When my revisions were complete, and my novel was in my agent’s hands, I got down to the serious business of daydreaming about selling my book. I wondered how long it would take. I tried to picture where I might be when I received the call (for some reason this was always outside of a café or restaurant, when in reality it happened in the women’s locker room at work), how I would feel (would I cry?) and, of course, how much the advance would be.
Where did I get the fuel for my daydreams? Mostly from Publishers Marketplace. I had signed up for their daily newsletter Publishers Lunch when I was looking for an agent. Every day a list of book deals appeared in my inbox. As a faithful reader of the daily sales report I knew that when deals were described with pleasant adjectives like “nice” and “very nice” and “major”, those words stood for a range of payment amounts, from one dollar to over five hundred thousand dollars. But advances for debut novelists were all over the map. Should I be having “good” daydreams or “significant” ones? I wanted more information. I kept digging.

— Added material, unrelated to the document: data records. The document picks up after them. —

Calculated properties

1. gas-phase addition pathway from MoO2Br2 + H2 to Mo(OH)2Br2: ωB97X-D3(BJ) H-H distance (broken bond, in the product) 4.20 Å, H-H Mayer bond order (broken bond, in the product) 0.00, H-O distance (new bond in the product) 0.97 Å, H-O Mayer bond order (new bond in the product) 0.93, Hirshfeld charge on the Mo in the product 0.71 e
2. the reaction Ti(N(CH3)2)3(Cp)* → Ti(cyclo[CCHCHCHCH])(N(CH3)2)3* + H* on Si-terminated C49-TiSi2(021) (axes a < c < b): harmonic transition-state theory on RPBE//rev-vdW-DF2 (remark: the reactant is unbound in this method, so this means little) log10 of the forward rate constant in s⁻¹ (200 °C) -1.6, log10 of the forward rate constant in s⁻¹ (300 °C) 0.9, log10 of the forward rate constant in s⁻¹ (400 °C) 2.7
3. m-HfO2, Cu_i center, net spin 1 μB at charge +2 and 0 μB at charge +1: r²SCAN + one-dimensional multiphonon theory with HSE06 coupling (remark: one vibration describes it poorly; other routes probably dominate; depends on where the coupling is taken; such values missed their lab check badly, and real capture can be far faster) direct multiphonon capture cross-section at 300 K (electron capture at charge +2) 7.6e-21 cm²
4. amorphous InGaZnO4 (a-InGaZnO4), Ga atom (neighbours O at 1.88, 1.89, 1.95, 1.99 and 2.09 Å; nearest metal Zn at 3.08 Å; 2.48 Å from the defect) at interstitial H (charge +1; as a hydroxyl; nearest metals Ga at 2.4 Å, Ga at 2.5 Å, Zn at 2.7 Å, Ga at 3.0 Å and Ga at 3.1 Å): r2SCAN meta-GGA (remark: such values missed their lab check; a learned potential made the glass) quadrupole coupling C_Q of ⁷¹Ga -17.7 MHz, field-gradient asymmetry η 0.58
5. two-HF pathway for Si–N cleavage of the silicon nitride model cluster Si(OH)3-N(SiH3)2 in water, 3 further explicit waters, etchant at 1 mol/L, its parts already together, an alternative to the lowest path found, associative path: ωB97M-V/SMD//B3LYP-D4 (remark: this method missed its lab check; ωB97M-V's Si-N barriers are far below those from measured etch rates) Gibbs energy barrier at 25 °C (largest rise from the reactants or any minimum reached first) 68.9 kJ/mol
6. Al2O3 on InGaZnO4 (both amorphous), O atom (bonded to 3 Al at 1.79 to 1.81 Å; 2.8 Å from the defect's centre; 1.5 Å into the amorphous Al2O3 from the interface) at an O vacancy with added N (charge -1; 0.1 Å into the amorphous InGaZnO4 from the interface) in a stack: HSE06 ΔSCF (remark: atoms' shifts narrowly missed their lab check; one small model of the interface; includes a wider rearrangement of the stack; the band offset between the layers probably has the wrong sign) core-level O 1s binding-energy shift (relative to the mean line inside the amorphous InGaZnO4 without the defect) 0.79 eV
7. gaseous ZrMeCl2, name: dichloro(methyl)zirconium: ωB97X-D3(BJ) Zr-C distance 2.197 Å, Zr-Cl distance (center to ligand) 2.347 Å, C-Zr-Cl angle 116 degrees, Cl-Zr-Cl angle 128 degrees
8. SF4 on unpassivated, bare Rh(111), coverage 1.01 per nm², intact: r²SCAN+rVV10 (remark: this method missed its lab check) adsorption energy (negative if bound) -1.48 eV
9. nonpolar layered hexagonal GaN with its layers held flat and magnesium substituting for 8.33% of the cations and oxygen for 8.33% of the anions, stress-free, one quasi-random Ga44Mg4N44O4 cell: r²SCAN+rVV10 effective coordination number of O 3.3, mean bond length of O 1.949 Å
10. clean TiN(100) surface, F atom (bonded to W, and to Ti of the surface; one of 4 alike) of intact adsorbed WF6, coverage 0.86 per nm²: PBEsol ΔSCF on r²SCAN+rVV10 geometries (remark: not checked against measurements) core-level F 1s binding-energy shift (relative to F bonded to W in gaseous WF6, after adding the adsorbate-free surface's work function) -5.60 eV
11. amorphous Al2O3 with 7.2 F per nm², Ga atom (bonded to 3 C, and to O of the surface) of intact adsorbed GaMe3, coverage 0.90 per nm²: r²SCAN ΔSCF on r²SCAN+rVV10 geometries (remark: not checked against measurements; one small patch, and a learned potential made the glass; the surface is metastable, as it has a lower form; at best metastable, as a reacted form is lower; a bond of the surface opens) core-level Ga 2p3/2 binding-energy shift (relative to Ga bonded to 3 C in gaseous GaMe3) 0.90 eV, initial-state part of the Ga 2p3/2 shift (relative to Ga bonded to 3 C in gaseous GaMe3) 1.78 eV, final-state (screening) part of the Ga 2p3/2 shift (relative to Ga bonded to 3 C in gaseous GaMe3) -0.88 eV
12. gas-phase silyl group transfer between WCl5 and SiH4 producing W(SiH3)Cl4 and HCl: PBE0-D3(BJ)//ωB97X-D3(BJ) (remark: not checked against measurements; strong spin-orbit coupling is left out) activation enthalpy at 298 K (from separated reactants, doublet path) 89.6 kJ/mol
13. rock-salt ScSe (space group Fm-3m, No. 225), r2SCAN structure: HSE06 + Boltzmann transport with a constant mean free path (remark: not checked against measurements; the lattice has imaginary phonons at 295 K in one or more functionals) transverse orbital magnetoresistance Δρ/ρ (averaged over three axes, with field times mean free path at 100 T nm) 0.74 %, transverse orbital magnetoresistance Δρ/ρ (averaged over three axes, with field times mean free path at 1000 T nm) 12 %, longitudinal orbital magnetoresistance Δρ/ρ (averaged over three axes, with field times mean free path at 100 T nm) 0.46 %, longitudinal orbital magnetoresistance Δρ/ρ (averaged over three axes, with field times mean free path at 1000 T nm) 3.6 %
14. oxidation of the Si–Si bond in the silicon cluster model SiH(SiH3)2-SiH3 by ClO⁻ in aqueous solution, 3 further explicit waters, etchant at 1 mol/L, one-step oxidation: ωB97M-V/SMD//B3LYP-D4 (remark: this method missed its lab check) Gibbs energy of the reactant complex relative to the separated reactants (25 °C) 36.9 kJ/mol, Gibbs energy of the transition state relative to the separated reactants (2 Si-O bonds form, Si-Si breaks and O-Cl breaks, 25 °C) 55.6 kJ/mol, Gibbs energy of the product complex relative to the separated reactants (25 °C) -444.7 kJ/mol
15. germanium (space group Fd-3m) substitutionally doped with aluminum to 6.8×10²⁰ atoms/cm³ (1.56 atomic percent), periodic array of neutral dopants, at the undoped r2SCAN lattice, no spin-orbit coupling, conduction band edge taken at L: LAK on r²SCAN geometries (remark: the same calculation in HSE06 missed its lab check) rise of the absorption edge 0.564 eV, optical effective mass of the holes 0.300 m_e, unscreened plasma energy 1.77 eV
16. clean Ir(111), O atom (bonded to Mo, and to Ir of the surface) of intact adsorbed MoOCl4, coverage 0.98 per nm²: r²SCAN ΔSCF on r²SCAN+rVV10 geometries (remark: its lab check passed, but had no case like this; partly dissociated, with a bond stretched by over 18%; at best metastable, as a reacted form is lower) core-level O 1s binding energy (from the Fermi level, calibrated to one measured line) 530.12 eV
17. restructured amorphous SiO2 surface bearing OH groups following uptake of 5.5 HCl per nm², reaction HCl(g) → HCl(surface, split or whole), 1.45 nm² cell: r²SCAN+rVV10 (remark: not checked against measurements; a rebuilt layer, which a real surface needn't reach; one patch of a glass that a learned potential made) mean reaction energy (from zero up to this coverage) -0.46 eV, mean reaction energy (from 4.1 per nm² up to this coverage) -0.30 eV
18. ionizing collision of an electron with a free RuH(PF3)4 molecule producing Ru(PF3)4 + H⁺ + 2e: B2GP-PLYP-D3(BJ)//ωB97X-D3(BJ) (remark: not checked against measurements) thermochemical threshold energy at 0 K 16.16 eV
19. otherwise hydrogen-covered silicon (110) surface, reaction NH3(g) → NH2* + H* (dissociative adsorption) at two top atoms that surface each other across a trough (bare Si and bare Si), 1.25 nm² cell: r²SCAN+rVV10 zero-point correction to the activation barrier (from the adsorbed state) -0.15 eV, zero-point correction to the transition-state energy (relative to the separated reactants) -0.04 eV, zero-point correction to the adsorption energy before reaction 0.11 eV, zero-point correction to the reaction energy (from the separated reactants to the product) -0.02 eV
20. wurtzite GaN with 4.17% Zn and 2.08% Nb on the cation sublattice, stress-free, one quasi-random Ga45Zn2NbN48 cell: r²SCAN+rVV10 (remark: not checked against measurements) longitudinal sound speed along c at open circuit 7.99 km/s
21. the aqueous cleavage of the Zr-N bond of Zr(OH)3-NH2 (a cluster model of the oxidised surface of a nitride of Zr) by HCl, 3 further explicit waters, etchant at 1 mol/L, its parts already together, a path on which the metal first binds the new group: PBE0-D3(BJ)/SMD//B3LYP-D4 (remark: this method missed its lab check; includes the metal's uptake of water; the metal may hold too few waters) Gibbs energy of the reactant complex relative to the separated reactants (25 °C) -124.4 kJ/mol, Gibbs energy of the first transition state relative to the separated reactants (Zr-Cl forms, 25 °C) -85.4 kJ/mol, Gibbs energy of the intermediate relative to the separated reactants (with the bond whole and a new group other than water on the metal, 25 °C) -122.9 kJ/mol, Gibbs energy of the second transition state relative to the separated reactants (Zr-N breaks, 25 °C) -72.6 kJ/mol, Gibbs energy of the product complex relative to the separated reactants (25 °C) -116.8 kJ/mol
22. single gas-phase pair of neutral Fe and Hg atoms, lowest electronic state found, spin-unrestricted: scalar-relativistic MP2 (remark: less sure, as one determinant describes the pair poorly; unlike r2SCAN's) net number of unpaired spins (1.6 Å apart) 2
23. gaseous MoOF3, name: trifluorooxomolybdenum: binary-encounter-Bethe (BEB) theory on Hartree-Fock orbitals with an ωB97M-V threshold (remark: not checked against measurements; Hartree-Fock's electronic state may differ from DFT's) peak total electron-impact ionization cross section 7.41 Å², electron energy at the peak of the ionization cross section 118 eV
24. Si0.5Ge0.5(100), with OH on each dimer's Si and H on its Ge, on alternate sides of the row, O atom (in O2; bonded to O, and to Si of the surface; one of 2 alike) of reacted O2 (inserted into a surface Si-Si bond), coverage 0.82 per nm²: PBEsol ΔSCF on r²SCAN+rVV10 geometries (remark: not checked against measurements; one random arrangement of the alloy; other products may be lower; less sure, as electrons probably drifted into a level that the hole pulls down) core-level O 1s binding-energy shift (relative to O bonded to 2 H in gaseous H2O) -3.87 eV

Some advances— unusually large ones—are made public, I think just because they are newsworthy. Who isn’t interested in hearing about a debut novelist earning over one million dollars, like Matthew Thomas famously did for his 640-page debut WE ARE NOT OURSELVES? It’s the literary version of the American Dream. I found a few authors who were open about their advances. Debut novelist Ted Thompson wrote an honest account of what he made, from advance to foreign rights sales, and what that looks like in a day-to-day way. But most authors stay quiet on the topic. I finally gave up Googling Author Debut Advance, and made a vow that if and when my time came, I would be totally transparent.
Then my book sold.
I felt an overwhelming mixture of elation, joy and disbelief. I had to ask my agent to repeat the offer at least three times. It was as if I had risen out of my body, and I was watching a movie about someone whose lifelong dream had just come true.

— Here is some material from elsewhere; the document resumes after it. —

Simulation summary

LiNbO3-type ScFeO3 was studied in r2SCAN+U, where its misfit strain for the best symmetry-preserving match to Co(0001) equals 5.0 %.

DFT results

crystal  case  theory  remark  potential step ΔV (upper minus lower vacuum) [mV]  out-of-plane polarization P_2D (positive upward) [pC/m]
3-layer stack of α-In2Se3 (fourfold side down) in AbBcA BaAcB AbBcA stacking  bottom-up stacking notation, uppercase anions  LDA  not checked against measurements; rough, as the gap is nearly or fully closed  -2491.2  -22.058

It was a couple of weeks before the sale was announced publicly, which was great because it gave me a little time to get used to the idea. Here is what my Publishers Marketplace announcement looked like:
I was surprised how relieved I felt when I noticed it was lacking any adjectives like nice or significant. Seeing my name and the details of the sale of my book—the book that I spent years living in and giving my whole heart to—in print made me realize how private a person I really am.
This really shouldn’t have come as a shock. I was raised in an Irish Catholic family whose (unspoken) credo was “never tell anyone anything”. The most common phrase I heard growing up was don’t tell your father. And the one thing worse than telling was asking. It was considered bad manners beyond measure to ask someone a personal question. So I was shocked when people asked about my advance. My friends asked. My family asked. A couple of my coworkers asked. My boss didn’t ask, but he asked if I was quitting my job, which was almost asking. While I understood their curiosity, it felt like they were asking my weight and social security number and blood type all at once. After a few awkward conversations, I decided to take the topic off the table completely.
In the meantime I continued to read the PM sales announcements.
My not wanting to share didn’t mean I didn’t want others to share. Every day at nine a.m. the email would arrive in my inbox, and I would scroll through the announcements. There were advances for debuts that were smaller than mine, and there were advances for debuts that were larger than mine.
The more I looked, the farther away I moved from the joy and elation of having sold my book. With each new book announcement I found myself growing more anxious. Why did Jane Doe get x when I got y? How does she already have a pub date? Her sale announcement includes a blurb—should I already have blurbs? I was no longer searching for the answer to the question “What does a debut novelist’s advance look like?” I was searching for a measuring stick that I could hold my experience up to.
There is no easier way to make yourself miserable than by comparing yourself to others. As soon as you start comparing your advance, or your marketing campaign, or your tour schedule to those of other writers, two terrible things happen. You stop having your own experience. And you start to view yourself in opposition to other writers, instead of seeing them as your comrades. Realizing that I was making myself crazy, I unplugged from the publishing media, and felt the thrill of having sold my first book come flooding back into my heart.
So I say keep your book deal information secret, publishing world. Writers, when you are done querying, unsubscribe to the PM deals report. Stop reading Publishers Weekly. Don’t ask your friends what they got, ask them how you can help them. Free yourself from comparison, and let yourself be excited. You sold your novel. To a publisher. Your editor and the whole wonderful team of assistants and marketing people and designers and salespeople are all invested in making your book the best it can be. It’s your dream, and it’s happening. Don’t miss it.